These days, Kool-Aid guzzlers are more or less ubiquitous, especially at work, where Forbes named “drink the Kool-Aid” the most annoying business cliché of 2012. A flurry of tweets during this year’s State of the Union also compared the president to the Kool-Aid guy—and, by extension, to Jonestown’s creepy soft-drink shiller. (Indeed, some of the power of the formulation must draw on the archetype of the devil tempting poor fools with death-bearing fruit. Obama’s no stranger to those analogies either.) But in context, “drink the Kool-Aid” seems to have lost much of its sense of tragedy.
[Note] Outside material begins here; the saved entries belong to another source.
Calculated properties

| Crystal | Space group | Theory | Bulk modulus [GPa] |
|---|---|---|---|
| triclinic Cu2ZnSnTe3Se | P1 | r²SCAN+rVV10 | 57 |
| monoclinic HfMoO4 | C2/m | r²SCAN+U | 230 |
| monoclinic Pb2WO5 | C2/m | r²SCAN | 35 |
| monoclinic CaGa2O4 | P21 | r²SCAN | 57 |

We use it to talk about expectation management, not to impugn horrible motives to whoever is making the promises. Death appears to be off the table as an outcome; the worst case scenario is feeling punch-drunk, loopily optimistic. Don’t drink the Kool-Aid or you’ll wind up married to Kim Kardashian!
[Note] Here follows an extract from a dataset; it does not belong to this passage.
{"formula": "underdense amorphous InGaZnO4 of density 5.53 g/cm³", "case": "O atom (bonded to 1 Ga and 3 Zn; 3.12 Å from the defect) at interstitial H (charge -1; as a hydroxyl; nearest metals Zn at 2.4 Å, Zn at 2.5 Å, Zn at 2.7 Å, In at 3.2 Å and Ga at 3.3 Å)", "xc": "LAK on r2SCAN geometries", "remark": "such values missed their lab check; a learned potential made the glass; it may ionize in a larger cell; metals trap two of the electrons, and in HSE06 such forms are almost never as stable as charge +1; includes a lasting rearrangement of the glass", "quadrupole coupling C_Q of ¹⁷O [MHz]": 1.92}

None of this has stopped people from calling for the phrase’s abolition. The most impassioned argument to date came in November of 2014, from an Episcopal priest writing in the Washington Post. “Many of us have not forgotten the nightmare of Jonestown. The rest of you need to clean up your language,” pleaded James D. Richardson, who knew several of the victims.
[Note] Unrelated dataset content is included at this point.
Calculated properties

ScAlO3 [R3], Mn substituting for Sc (site 2 of 2), 1 in 8 by RPBE → net spin moment of the cell 4 μB, largest spin moment on one atom 3.567 μB
B2 rhodium aluminide by PBE → lattice constant a 3.001 Å, density 7.978 g/cm³, mean distance to the nearest neighbour 2.599 Å, shortest distance between two atoms 2.599 Å [expt.: a = 2.99 Å (CsCl type), density = 8.1 g/cm³ (X-ray)]
In2Al3As5 [I-4m2], (100) surface, 8.3 Å film by PBEsol → electron affinity 4.17 eV
SnGeSeTe [R3m], neutral tin vacancy, 28-atom cell by r2SCAN → largest shift of a host atom 0.223 Å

But, respectfully, what service does it do to expunge sad or loathsome events from our historical memory? One colleague told me that researching “drank the Kool-Aid” introduced her to the story of Jonestown—arguably a good thing from the perspective of victims and their families. What’s more, invoking a past evil to describe a present one is not necessarily trivializing. And though we do seem to have domesticated this expression, the group of people who suffered directly at the hands of Jim Jones is too small to preclude the use of an evocative and widely understood figure of speech, especially as it accrues new meanings, relevancies, and, um, flavors.   

Verdict: Oh yeahhhhhhh, kosher.

*Correction, Jan. 30, 2015: This post originally misspelled the last name of Howard Schultz and misstated that the Jonestown massacre happened on Feb. 18, 1978. It occurred on Nov. 18, 1978.

*And an update! Thanks to Ben Zimmer, who points out that Allen Ginsberg was quoted saying the following in a speech at Gettysburg College in 1981:

“We are all being put in the place of the citizens of Jonestown, being told by our leaders to drink the Kool Aid of nuclear power.”